Return each entry exactly, with none missing.
########################################
Calculated properties

B20 PtAl [P213], (001) surface, 4.9 Å film; DFT-LDA; computed bandgap: 0.00 eV; vs measured: bulk PtAl (cubic chiral B20 (FeSi type), P213): band gap = 0 eV (metallic, no gap)
B19 MoIr [Pmma], (110) surface, 10.6 Å film; DFT (PBE); N(E) within ~0.2 eV of E_F: 0.897 states/eV per atom
Bi3TeSe2 [P3m1], neutral Bi vacancy (site 6 of 6), 36-atom cell; r²SCAN+D4; M_tot per cell: 0.987 Bohr magnetons; maximum site-projected spin moment: 0.083 Bohr magnetons
K₂PdCl₄ [P4/mmm, tetragonal]; revPBE; formation energy: -1.50 eV atom⁻¹; vs measured: formation enthalpy = -1083.6 kJ/mol (single crystal, 298 K)
α-quartz SiO₂, (0001) surface, 9.1 Å thick film; r2SCAN meta-GGA; ionisation energy: 8.73 eV; vs measured: SiO2 (amorphous): ionisation energy = 9.4 eV
In3Ga2P2As3 [R3m], (11-20) surface, 8.4 Å film; PBE+D3(BJ); ionisation energy: 5.02 eV
ZrMoS4 [Cm]; PBE+D3(BJ); formation energy: -1.13 eV atom⁻¹
face-centered cubic Rh, (111) surface, 11.1 Å thick film; DFT (PBE); E_vac − E_F: 5.18 eV; vs measured: work function = 5.46 eV (single crystal, (111) face, recommended value from a review of measurements)
TaSiC₂ [P3m1, trigonal], neutral vacancy on the silicon sublattice (V_Si) (site 1 of 3), 36-site supercell; DFT (PBE); N(E) within ~0.4 eV of E_F: 0.326 states/eV per atom
InAl2P2As [Imm2]; DFT (PBEsol); polycrystalline shear modulus in the Voigt-Reuss-Hill approximation: 38.59 GPa; E_Hill: 98.96 GPa; ν_VRH: 0.282; empirically predicted hardness H_V: 5.828 GPa; polycrystalline longitudinal sound velocity: 5.845 km s⁻¹
Ti₂NbMoN₄ [P3̄m1, trigonal], neutral vacancy on the molybdenum sublattice (V_Mo), 32-site supercell; r2SCAN meta-GGA; mean radial shift ⟨Δr⟩ of the defect's first neighbours (negative if inward): 0.057 Å; largest displacement magnitude among host-lattice atoms: 0.195 Å
GeSi₂N₄ [Imma, orthorhombic], neutral vacancy on the silicon sublattice (V_Si) (6-fold site), 28 atoms per supercell, pure elements as reference; DFT (PBE) (remark: doubtful: it includes the strain energy of another functional's geometry); energy of formation: 8.57 eV
layered hexagonal AlN [P6₃/mmc, hexagonal], (101̄0) surface, 17.2 Å thick film; PBE0@PBE; computed lowest direct bandgap: 3.742 eV; vs measured: AlN (F-43m): smallest direct gap = 5.93 eV (film, spectroscopic ellipsometry)
PdPt₂Ni₁₂ [C2/m, monoclinic]; DFT (PBE); avg. distance from Pd to its 12 NNs: 2.638 Å; avg. distance from Pt to its 12 NNs: 2.634 Å
Cu₂WS₂Se₂ [Cmm2, orthorhombic]; PET-MAD-S 1.6+D3(BJ) (machine-learned potential) (remark: without LO-TO splitting); highest-frequency Γ mode without LO–TO splitting: 439 cm^-1
TaWTe₄ [P6̄m2, hexagonal], iodine atom occupying a tellurium lattice site (I_Te) (next to 3 W), doped with 25% iodine; LDA (VWN); N(E) within ~0.4 eV of E_F: 0.846 states/eV per atom
GaTeCl [Pnnm, orthorhombic], sheet, thickness 1 layer; SCAN (remark: doubtful: it includes the strain energy of another functional's geometry); formation energy: -0.79 eV atom⁻¹
ZnAl2Se4 [I-4], neutral Al vacancy (site 1 of 2), 35-atom cell, from the pure elements; r2SCAN meta-GGA; energy of formation: 4.41 eV
1T-PdTe₂, (101̄0) surface, 17.7 Å thick film; DFT (PBE); E_vac − E_F: 4.72 eV
Fe₂CoNi [Cmcm, orthorhombic]; EAM (force field) (remark: doubtful: it relaxed to a cell whose proportions differ from the given one's by over 8%); lowest zone-centre optic mode frequency (negative when imaginary): 73.07 cm^-1
CdZn₃SO₃ [Pm, monoclinic], silver atom occupying a cadmium lattice site (Ag_Cd), 1 in every 4, with +1.5% equibiaxial strain parallel to (001) in the ordered crystal's frame; DFT (PBEsol); M_tot per cell: 1 Bohr magnetons; maximum site-projected spin moment: 0.266 Bohr magnetons
CoNiGeSi [Pmm2, orthorhombic], (110) surface, 8.9 Å thick film; SevenNet-0 (machine-learned potential) (remark: doubtful: the cells may differ in a second way, such as a distortion that only some of them made, so their differences needn't come from the stated change); surface formation energy: 0.80 J m-2
TiTa₂NbC₄ [Cmmm, orthorhombic], germanium atom occupying a carbon lattice site (Ge_C) (next to 1 Nb, 4 Ta and 1 Ti), doped with 6.25% germanium; DFT-LDA; N(E) within ~0.4 eV of E_F: 0.331 states/eV per atom
Pd₆Si₂Ge [P6̄, hexagonal]; PET-OMat-S (machine-learned potential); polycrystalline shear modulus in the Voigt-Reuss-Hill approximation: 49.21 GPa; E_Hill: 134.3 GPa; maximum zone-centre phonon frequency ω_max of the modelled cell: 347.2 cm^-1; ΔE_mix vs. P6̄2m Pd₂Ge and P6̄2m Pd₂Si: -13.43 meV atom⁻¹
########################################
SOLUTION TO THE PROBLEM>
Calculated properties

B20 PtAl [P213], (001) surface, 4.9 Å film; DFT-LDA; computed bandgap: 0.00 eV; vs measured: bulk PtAl (cubic chiral B20 (FeSi type), P213): band gap = 0 eV (metallic, no gap)
B19 MoIr [Pmma], (110) surface, 10.6 Å film; DFT (PBE); N(E) within ~0.2 eV of E_F: 0.897 states/eV per atom
Bi3TeSe2 [P3m1], neutral Bi vacancy (site 6 of 6), 36-atom cell; r²SCAN+D4; M_tot per cell: 0.987 Bohr magnetons; maximum site-projected spin moment: 0.083 Bohr magnetons
K₂PdCl₄ [P4/mmm, tetragonal]; revPBE; formation energy: -1.50 eV atom⁻¹; vs measured: formation enthalpy = -1083.6 kJ/mol (single crystal, 298 K)
α-quartz SiO₂, (0001) surface, 9.1 Å thick film; r2SCAN meta-GGA; ionisation energy: 8.73 eV; vs measured: SiO2 (amorphous): ionisation energy = 9.4 eV
In3Ga2P2As3 [R3m], (11-20) surface, 8.4 Å film; PBE+D3(BJ); ionisation energy: 5.02 eV
ZrMoS4 [Cm]; PBE+D3(BJ); formation energy: -1.13 eV atom⁻¹
face-centered cubic Rh, (111) surface, 11.1 Å thick film; DFT (PBE); E_vac − E_F: 5.18 eV; vs measured: work function = 5.46 eV (single crystal, (111) face, recommended value from a review of measurements)
TaSiC₂ [P3m1, trigonal], neutral vacancy on the silicon sublattice (V_Si) (site 1 of 3), 36-site supercell; DFT (PBE); N(E) within ~0.4 eV of E_F: 0.326 states/eV per atom
InAl2P2As [Imm2]; DFT (PBEsol); polycrystalline shear modulus in the Voigt-Reuss-Hill approximation: 38.59 GPa; E_Hill: 98.96 GPa; ν_VRH: 0.282; empirically predicted hardness H_V: 5.828 GPa; polycrystalline longitudinal sound velocity: 5.845 km s⁻¹
Ti₂NbMoN₄ [P3̄m1, trigonal], neutral vacancy on the molybdenum sublattice (V_Mo), 32-site supercell; r2SCAN meta-GGA; mean radial shift ⟨Δr⟩ of the defect's first neighbours (negative if inward): 0.057 Å; largest displacement magnitude among host-lattice atoms: 0.195 Å
GeSi₂N₄ [Imma, orthorhombic], neutral vacancy on the silicon sublattice (V_Si) (6-fold site), 28 atoms per supercell, pure elements as reference; DFT (PBE) (remark: doubtful: it includes the strain energy of another functional's geometry); energy of formation: 8.57 eV
layered hexagonal AlN [P6₃/mmc, hexagonal], (101̄0) surface, 17.2 Å thick film; PBE0@PBE; computed lowest direct bandgap: 3.742 eV; vs measured: AlN (F-43m): smallest direct gap = 5.93 eV (film, spectroscopic ellipsometry)
PdPt₂Ni₁₂ [C2/m, monoclinic]; DFT (PBE); avg. distance from Pd to its 12 NNs: 2.638 Å; avg. distance from Pt to its 12 NNs: 2.634 Å
Cu₂WS₂Se₂ [Cmm2, orthorhombic]; PET-MAD-S 1.6+D3(BJ) (machine-learned potential) (remark: without LO-TO splitting); highest-frequency Γ mode without LO–TO splitting: 439 cm^-1
TaWTe₄ [P6̄m2, hexagonal], iodine atom occupying a tellurium lattice site (I_Te) (next to 3 W), doped with 25% iodine; LDA (VWN); N(E) within ~0.4 eV of E_F: 0.846 states/eV per atom
GaTeCl [Pnnm, orthorhombic], sheet, thickness 1 layer; SCAN (remark: doubtful: it includes the strain energy of another functional's geometry); formation energy: -0.79 eV atom⁻¹
ZnAl2Se4 [I-4], neutral Al vacancy (site 1 of 2), 35-atom cell, from the pure elements; r2SCAN meta-GGA; energy of formation: 4.41 eV
1T-PdTe₂, (101̄0) surface, 17.7 Å thick film; DFT (PBE); E_vac − E_F: 4.72 eV
Fe₂CoNi [Cmcm, orthorhombic]; EAM (force field) (remark: doubtful: it relaxed to a cell whose proportions differ from the given one's by over 8%); lowest zone-centre optic mode frequency (negative when imaginary): 73.07 cm^-1
CdZn₃SO₃ [Pm, monoclinic], silver atom occupying a cadmium lattice site (Ag_Cd), 1 in every 4, with +1.5% equibiaxial strain parallel to (001) in the ordered crystal's frame; DFT (PBEsol); M_tot per cell: 1 Bohr magnetons; maximum site-projected spin moment: 0.266 Bohr magnetons
CoNiGeSi [Pmm2, orthorhombic], (110) surface, 8.9 Å thick film; SevenNet-0 (machine-learned potential) (remark: doubtful: the cells may differ in a second way, such as a distortion that only some of them made, so their differences needn't come from the stated change); surface formation energy: 0.80 J m-2
TiTa₂NbC₄ [Cmmm, orthorhombic], germanium atom occupying a carbon lattice site (Ge_C) (next to 1 Nb, 4 Ta and 1 Ti), doped with 6.25% germanium; DFT-LDA; N(E) within ~0.4 eV of E_F: 0.331 states/eV per atom
Pd₆Si₂Ge [P6̄, hexagonal]; PET-OMat-S (machine-learned potential); polycrystalline shear modulus in the Voigt-Reuss-Hill approximation: 49.21 GPa; E_Hill: 134.3 GPa; maximum zone-centre phonon frequency ω_max of the modelled cell: 347.2 cm^-1; ΔE_mix vs. P6̄2m Pd₂Ge and P6̄2m Pd₂Si: -13.43 meV atom⁻¹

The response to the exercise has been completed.